Now, at the 98th Academy Awards, the rules have changed. Voters will be required to prove they’ve seen every nominated film in a given category before voting. Radical? Only if one assumes watching the work is optional. And many, it seems, always have. The Academy has never demanded literacy—only legacy. Until now.
The Eyes of the Ivory Tower
The new system requires voters to verify their viewings through the Academy’s streaming platform—an elegant solution, but also a subtle surveillance. A soft tap on the shoulder: Did you actually watch Best Documentary Short, or are you voting based on whose niece directed it?
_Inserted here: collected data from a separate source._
DFT results

Q: What does r2SCAN meta-GGA give for substitutional Mn at the Ru site of the Σ5 (310)[001] symmetric tilt grain boundary in CsCl-type RuAl (Ru substitutional site, 1.7 Å off the boundary plane, 1 solute/0.84 nm²) (remark: not checked against measurements)?
A: The ΔE_seg from a substitutional site in bulk RuAl (negative = attractive) is 0.24 eV.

SmTaO4 in P2/c was studied in DFT-r2SCAN, where its largest eigenvalue of κ_lat (r2SCAN, phonon BTE, T = 600 K) equals 4.52 W/(m K).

transition-state theory on HSE06-D3(BJ)//r2SCAN+rVV10 run on amorphous SiO2 surface with an OH density of 4.1 nm⁻², reaction Ru(PhEt)(Et-chd) → Ru(PhEt)* + Et-chd (Ru(PhEt)(Et-chd) = (1-ethyl-1,4-cyclohexadiene)(ethylbenzene)ruthenium) at a full inhibitor layer of acetic acid (bound by AcOH + OH* → C2H3O2* + H2O; 3.4 per nm²), less one molecule per cell,, 1.45 nm² cell, gas at 10 Pa (remark: not checked against measurements; crowded by its periodic images; from a constrained structure, not a true saddle; one patch of a glass that a learned potential made; the constraint may raise the top; the separated products may be too high; the slab has a lower form; the true top may be higher; with estimated vibrations) finished: log10 of the net rate per site in s⁻¹ at 150 °C, for this reaction in the absence of competing ones = -24.1, log10 of the net rate per site in s⁻¹ at 250 °C, for this reaction in the absence of competing ones = -19.9, log10 of the net rate per site in s⁻¹ at 350 °C, for this reaction in the absence of competing ones = -17.0
transition-state theory on optB88-vdW//r2SCAN+rVV10 run on bare W(110), reaction Mo(NtBu)2(NMe2)2 → Mo(NtBu)(NMe2)2* + NtBu* (Mo(NtBu)2(NMe2)2 = bis(tert-butylimido)bis(dimethylamido)molybdenum) at a full inhibitor layer of butanethiol (bound by BuSH → C4H9* + S* + ½ H2; 2.7 per nm²), 1.48 nm² cell, gas at 10 Pa (remark: not checked against measurements; from a constrained structure, not a true saddle; the inhibitors move aside, over an unknown barrier; the product can fall back, so it assumes a further step that takes 1 s; with estimated vibrations) finished: log10 of the net rate per site in s⁻¹ at 150 °C, for this reaction in the absence of competing ones = -27.0, log10 of the net rate per site in s⁻¹ at 250 °C, for this reaction in the absence of competing ones = -25.6, log10 of the net rate per site in s⁻¹ at 350 °C, for this reaction in the absence of competing ones = -24.6
transition-state theory on r2SCAN+rVV10 run on amorphous Si3N4 with 4.3 NH2 and 4.3 NH per 100 Å² of surface, reaction [C5H9O2]* + Hf(NMe2)4 → NMe2* + [C5H9O2]Hf(NMe2)3 (Hf(NMe2)4 = tetrakis(dimethylamido)hafnium) at a full inhibitor layer of pivalic acid (bound by tBuCOOH + NH2* → C5H9O2* + NH3; 3.4 per nm²), 1.16 nm² cell, gas at 10 Pa (remark: not checked against measurements; from a constrained structure, not a true saddle; its edge-sharing tetrahedra may be unusually reactive; one patch of a glass that a learned potential made; other bonds change too; the final products' energy is unknown; the slab has a lower form; with estimated vibrations) finished: log10 of the net rate per site in s⁻¹ at 150 °C, for this reaction in the absence of competing ones = -67.1, log10 of the net rate per site in s⁻¹ at 250 °C, for this reaction in the absence of competing ones = -55.6, log10 of the net rate per site in s⁻¹ at 350 °C, for this reaction in the absence of competing ones = -47.7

One might call this a moment of accountability. Others might call it performance—optics that protect the institution while still ignoring deeper structural inequities. It’s true that the Academy has awarded greatness. But it has also dismissed it. Forgotten it. Deliberately not seen it. Is mandatory viewing the cure, or just an aspirin for a deeper malaise?
“Maybe now,” one producer quipped off the record, “people will actually discover the films they pretend to champion.” It was said like a joke. But under the humor: panic. Because the implication is that many of them don’t want to discover—they want to decide.
Truth Through Compulsion, or Curation?
What does it mean to be forced to see art? Does viewing under obligation make one more aware—or more resistant? There is something unnerving about turning a gaze into a duty. And something hopeful, too. Because perhaps it is through the very act of forced attention that new voices—radical, foreign, uncomfortable—finally get a fair audition.
But make no mistake: This shift is not about justice. It is about perception. The Academy, bruised by accusations of elitism and irrelevance, is trying to look modern. What remains to be seen is whether this policy produces more meaningful awards—or simply more polished excuses.
A voter now sits in front of a screen, obligated to see something they might never have chosen. The lights dim. The film begins. In that moment, we all become the audience. The only question is—are we watching, or are we simply proving we can?